We woke up to a warm sunny day as we left the Camping World in Albuquerque and headed to El Malpais National Monument.The name was derived from the Spanish for badlands. This area acquired the name due to the extensive lava flows throughout the monument.
On an earlier trip, we explored the east side of El Malpais so on this trip we explored the west side. This area of the Monument is called El Calderon because of the cooling lava flows that in places collapsed into large pits and caves.
Emma loves her aerobic hikes and maintained a steady pace as I alternating between composing photographs and jogging.
Thistle
Morning Cloak Butterfly
Indian Paintbrush
We wound our way through the caldrons, pines and junipers to a cinder dome at the end of the hike.
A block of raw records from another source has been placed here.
75
Lattice="14.7285 0 0 -7.3642 12.7552 0 0 0 14" pbc="T T F"
H -0.117 0.688 5.1
H -6.125 11.5 5.783
H 6.121 11.523 5.872
C 8.611 10.497 6.201
C 6.147 10.521 6.312
C 7.38 9.839 6.361
C -4.906 9.912 6.575
C 7.381 8.466 6.702
C 4.952 9.927 6.721
C 8.613 7.782 6.807
C -4.894 8.497 6.779
C -2.449 9.944 6.845
C -3.678 10.646 6.768
C 4.928 0.017 6.916
C 7.388 0.018 6.923
Nb -0.193 0.678 6.865
C -3.666 7.808 6.925
C 6.152 7.786 6.855
C -2.436 8.522 6.913
C 4.934 8.504 6.878
C 2.492 9.949 6.949
C -1.21 10.649 6.897
C 3.726 10.662 6.935
C -1.208 12.065 6.884
C 4.929 1.433 6.989
C 7.385 1.431 6.972
C 6.158 2.138 6.991
C 8.612 2.14 7.041
C 6.151 3.553 7.022
C 7.381 4.259 7.018
C 7.381 5.67 6.981
C 9.837 5.683 7.046
C -3.665 6.398 7.05
C 6.151 6.374 6.973
C 8.613 6.375 6.951
C -1.212 7.823 7.031
C 3.704 7.808 7.008
C 0.02 8.528 7.012
C 2.479 8.524 6.99
C 0.02 9.942 6.95
C 1.256 10.652 6.958
C -3.677 12.063 6.95
C 1.257 12.065 6.955
C 9.851 0.016 7.071
C 9.839 1.437 7.119
C 3.711 2.153 7.075
C 3.694 3.56 7.127
C 8.61 3.554 7.056
C 4.922 4.263 7.067
C 9.836 4.267 7.119
C 4.924 5.678 7.057
C 3.697 6.392 7.093
C 1.25 7.819 7.06
C 2.487 1.444 7.227
C -2.437 5.702 7.185
C 2.466 5.686 7.199
C -1.213 6.408 7.179
C 1.244 6.401 7.185
C 3.719 12.065 7.163
C 2.535 0.051 7.267
C 1.232 2.128 7.32
C 11.044 2.162 7.277
C 11.053 3.571 7.265
C 2.457 4.263 7.263
C 0.012 5.697 7.286
C 1.233 3.546 7.404
C -2.439 4.292 7.36
C 0.002 4.287 7.473
C 12.237 0.06 7.604
C -1.238 3.614 7.613
C 12.224 1.461 7.654
H -5.689 12.255 7.664
C 13.428 2.2 7.969
H 5.627 12.244 8.167
H -0.78 1.929 8.9

A slab (C68H6Nb, net moment 1 μB), relaxed in r2SCAN+rVV10:
75
Lattice="14.7285 0 0 -7.3642 12.7552 0 0 0 14" pbc="T T F"
H -6.335 11.283 5.51
H -5.561 12.595 5.478
H 0.518 1.851 5.824
H 6.015 11.378 5.846
C 2.61 0.148 6.117
C 8.538 10.429 6.146
C -4.916 9.885 6.408
C -3.678 10.63 6.412
C -3.649 12.074 6.394
C 2.549 1.492 6.503
C 1.315 2.184 6.528
C 7.347 9.808 6.537
C 6.13 10.53 6.562
C 4.933 0.002 6.742
C -2.458 9.925 6.661
Nb 14.336 0.225 6.832
C -4.898 8.488 6.755
C -2.444 8.504 6.802
C -1.22 10.624 6.803
C 4.942 1.414 6.918
C 3.733 2.147 6.909
C -3.67 7.788 6.854
C -1.219 7.797 6.941
C 8.613 7.774 6.938
C 7.373 8.455 6.938
C 0.004 9.916 6.947
C -1.212 12.043 6.852
C 1.247 3.53 6.964
C -3.666 6.374 7.009
C -1.215 6.376 7.046
C 0.01 8.5 6.977
C 4.932 9.914 6.997
C 0.014 12.747 7.012
C 7.383 1.407 7.095
C 6.162 2.116 7.085
C 3.707 3.544 7.106
C 0.009 4.236 7.143
C 2.471 4.243 7.122
C -2.437 5.666 7.07
C 0.01 5.66 7.1
C 9.84 5.662 7.097
C 1.24 6.372 7.117
C 8.615 6.365 7.096
C 1.238 7.791 7.078
C 6.151 7.777 7.132
C 2.467 8.499 7.131
C 4.926 8.498 7.15
C 2.469 9.92 7.122
C 1.236 10.624 7.061
C 1.241 12.037 7.083
C 8.61 2.116 7.185
C 6.158 3.534 7.184
C 8.612 3.534 7.197
C 11.062 3.539 7.247
C 4.932 4.247 7.211
C 7.385 4.243 7.207
C 9.839 4.245 7.183
C -2.432 4.25 7.218
C 2.466 5.663 7.2
C 7.385 5.66 7.193
C 6.154 6.364 7.224
C 3.694 7.792 7.215
C 3.701 10.634 7.172
C 2.469 12.74 7.232
C 9.832 1.41 7.253
C 11.047 2.128 7.33
C -1.212 3.547 7.344
C 4.926 5.661 7.26
C 3.694 6.372 7.25
C 3.687 12.036 7.366
C 12.243 1.439 7.688
C 12.23 0.02 7.779
C 13.467 2.159 7.765
H -0.505 1.865 8.506
H 5.501 12.274 8.522

A slab (C68H6Nb, net moment 1 μB), relaxed in r2SCAN+rVV10:
75
Lattice="14.7285 0 0 -7.3642 12.7552 0 0 0 14" pbc="T T F"
H -6.324 11.274 5.464
H -5.583 12.605 5.527
H 6.019 11.39 5.825
H 0.517 1.866 5.857
C 8.54 10.422 6.106
C 2.596 0.15 6.16
C -4.918 9.881 6.387
C -3.682 10.63 6.411
C -3.658 12.074 6.414
C 7.345 9.805 6.495
C 6.129 10.528 6.523
C 2.54 1.492 6.552
C 1.306 2.185 6.579
C 9.827 8.485 6.736
C -2.462 9.925 6.66
C 4.926 0.001 6.759
Nb 14.337 0.237 6.838
C -3.673 7.787 6.85
C -2.448 8.504 6.802
C -1.224 10.624 6.801
C 4.935 1.412 6.946
C 8.609 7.771 6.911
C 7.37 8.453 6.901
C 0 9.917 6.941
C -1.218 12.043 6.855
C 3.726 2.146 6.95
C 1.242 3.532 7.014
C -3.67 6.373 7.012
C -1.223 7.798 6.95
C 0.006 8.501 6.98
C 4.93 9.914 6.96
C 1.234 10.624 7.044
C 0.009 12.747 7.008
C 7.379 1.406 7.098
C 6.157 2.115 7.1
C 3.703 3.544 7.144
C -2.441 5.667 7.088
C 0.006 5.662 7.135
C 9.836 5.661 7.093
C -1.22 6.377 7.068
C 1.236 6.374 7.141
C 8.611 6.364 7.08
C 1.235 7.792 7.083
C 6.148 7.777 7.102
C 2.464 8.5 7.119
C 4.923 8.498 7.119
C 2.467 9.921 7.099
C 3.699 10.634 7.141
C 1.237 12.037 7.068
C 9.828 1.41 7.247
C 8.606 2.116 7.183
C 6.153 3.533 7.197
C 8.608 3.534 7.197
C 0.004 4.238 7.187
C 2.466 4.245 7.165
C 4.928 4.247 7.231
C 7.38 4.242 7.207
C 9.835 4.244 7.185
C -2.437 4.251 7.24
C 2.462 5.665 7.227
C 7.381 5.659 7.182
C 6.15 6.364 7.21
C 3.692 7.793 7.201
C 2.466 12.74 7.216
C 11.043 2.128 7.333
C 11.057 3.539 7.257
C 4.923 5.663 7.265
C 3.692 6.374 7.257
C 3.685 12.036 7.343
C -1.218 3.549 7.379
C 12.236 1.437 7.693
C 12.226 0.017 7.767
C 13.459 2.157 7.79
H -0.521 1.858 8.536
H 5.494 12.263 8.508

A slab (C68H6Nb, net moment 1 μB), relaxed in r2SCAN+rVV10:
75
Lattice="14.7285 0 0 -7.3642 12.7552 0 0 0 14" pbc="T T F"
H -6.012 11.317 5.401
H 6.012 11.454 5.618
C 8.596 10.59 6.216
C 7.352 9.888 6.334
C 6.125 10.582 6.279
C -4.906 9.929 6.637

Our next stop was El Morro National Monument. This small site is famous for the inscriptions that were left at the base of its cliffs by early explorers.
El Morro
At the base of the cliff is a reliable pool of water that seeps out of the cliff face and attracted early explorers that were passing through the region.
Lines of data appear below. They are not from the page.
Relaxed structures: PtCdPb

Films of PtCdPb with (100) faces were cut to different thicknesses. Each has the bulk's composition, and bare surfaces. Indices refer to the conventional cell of the ordered crystal (P4/nmm). On the cubic axes of the simpler crystal in which Cd and Pb aren't told apart, (100) is of the type {110}. The in-plane lattice was held at the bulk's, and all atoms relaxed.

The (100) surface of PtCdPb (P4/nmm), 7.1 Å film, relaxed in PBE (Quantum ESPRESSO):
9
Lattice="4.7278 0 0 0 6.5208 0 0 0 17.7277" pbc="T T F"
Pb 2.364 1.62 6.194
Pt 0 0.038 6.663
Cd 2.364 5.026 6.881
Pb 0 1.62 8.864
Pt 2.364 3.052 8.864
Cd 0 4.751 8.864
Cd 2.364 5.026 10.846
Pt 0 0.038 11.065
Pb 2.364 1.62 11.533

The (100) surface of PtCdPb (P4/nmm), 9.5 Å film, relaxed in PBE (Quantum ESPRESSO):
12
Lattice="4.7278 0 0 0 6.5208 0 0 0 20.0916" pbc="T T F"
Pb 2.364 1.819 6.155
Pt 0 0.203 6.633
Cd 2.364 5.263 6.962
Pt 2.364 3.231 8.802
Pb 0 1.694 8.86
Cd 0 4.897 8.943
Cd 2.364 4.884 11.148
Pb 2.364 1.567 11.231
Pt 0 0.029 11.289
Cd 0 4.518 13.129
Pt 2.364 3.058 13.459
Pb 0 1.441 13.937

The (100) surface of PtCdPb (P4/nmm), 11.8 Å film, relaxed in PBE (Quantum ESPRESSO):
15
Lattice="4.7278 0 0 0 6.5208 0 0 0 22.4555" pbc="T T F"
Pb 2.364 1.701 6.189
Pt 0 0.125 6.642
Cd 2.364 5.159 6.927
Pt 2.364 3.135 8.759
Pb 0 1.602 8.898
Cd 0 4.79 8.922
Pb 2.364 1.499 11.228
Cd 2.364 4.738 11.228
Pt 0 6.352 11.228
Cd 0 4.79 13.534
Pb 0 1.602 13.558
Pt 2.364 3.135 13.696
Cd 2.364 5.159 15.529
Pt 0 0.125 15.813
Pb 2.364 1.701 16.266

The (100) surface of PtCdPb (P4/nmm), 14.2 Å film, relaxed in PBE (Quantum ESPRESSO):
18
Lattice="4.7278 0 0 0 6.5208 0 0 0 24.8194" pbc="T T F"
Pb 2.364 1.751 6.189
Pt 0 0.177 6.618
Cd 2.364 5.216 6.93
Pt 2.364 3.185 8.747
Pb 0 1.647 8.878
Cd 0 4.841 8.941
Pb 2.364 1.602 11.238
Cd 2.364 4.847 11.214
Pt 0 6.453 11.215
Pb 0 1.659 13.581
Pt 2.364 3.328 13.605
Cd 0 4.934 13.605
Pb 2.364 1.614 15.941
Cd 2.364 4.94 15.879
Pt 0 0.076 16.073
Cd 0 4.565 17.889
Pt 2.364 3.083 18.201
Pb 0 1.509 18.631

Writing and pictures on the cliffs date back to early Aboriginals and Spanish explorers.
We enjoyed our short walk along the cliff face but had to cut it short as the afternoon thunderstorm arrived and the rain came pouring down.
It is hard to capture rain in a photograph however in this picture you can see white streaks of rain pelting down.
July 12
Starting the day in Gallop New Mexico we headed north onto the Navajo Reservation in Northeast Arizona. The Navajo call themselves Dene, which means "the people". They have the largest reservation in the United States and have retained their language and culture: 43% of Dene people under 30 can speak the language and they have their own institutions.
We stopped briefly at the Hubbel Trading Post National Historic site. Some of the original trading post building were maintained along with period artifacts. I must admit that I found the nearby Black-tailed Prairie Dogs equally interesting.
Black-tailed Prairie Dog
In the afternoon, we arrived at Canyon De Chelly National Monument and drove to the end of the south rim and the Spider Rock Overlook. It was even more breathtaking than the picture suggests.
Spider Rock Overlook
All along the rim of the canyon were a series of breathtaking overlooks.
Also all along the canyon were Navajo artists displaying their work. I love native art and was like a kid in a candy store. It got so bad that Emma made me promise not to buy her any more jewelry. I would promise then go out to an overlook take some pictures and come back with more jewelry.
As addictions go I guess its not such a bad one. I find it much easier to say no to alcohol than to a nice piece of native jewelry that would look good on Emma. We both felt good about supporting the Navajo artists on their traditional land.
One of the many Navajo Artists whose work Emma and I admire.
Along the bottom of the canyon walls were preserved ruins of earlier inhabitants who lived in the area more than a thousand years ago.
Throughout the canyon were fascinating wind and water sculpted rocks.
July 13
What a great day. We started at White House Overlook with a hike down into the Canyon De Chelly. We finished the day by arriving at Monument Valley at Sunset.
White House Overlook
Emma hiking down to the valley floor along the White House Ruins trail at Canyon De Chelly
Cliff dwellings at the bottom of White House Overlook
Cliff Dwelling Detail.
Petroglyph
However, the Navajo Reservation is a magical land with many special places in addition to Canyon De Chelly.
Monument Valley at Sunset
This scene should look familiar as it has appeared in numerous western films. Monument Valley was one of the favourite filming locations for directors like John Ford.
When I was growing up I loved Saturday afternoons. No matter where I was playing I would rush home at three o'clock to watch "Horse Opera". This show featured a variety of old western movies.
Life was simpler back then. The good guys wore white hats. The bad guys wore black hats. There were lots of problems and conflicts but in the end the good guys always won.
You get older and you realize life is not that simple.
Funny now that I think of it. All my cowboy hats are black. However, then and now, I always identified with the white hat guys. I asked Emma who she identified with in the old westerns. She said "the Indians, whichever Nation it happens to be".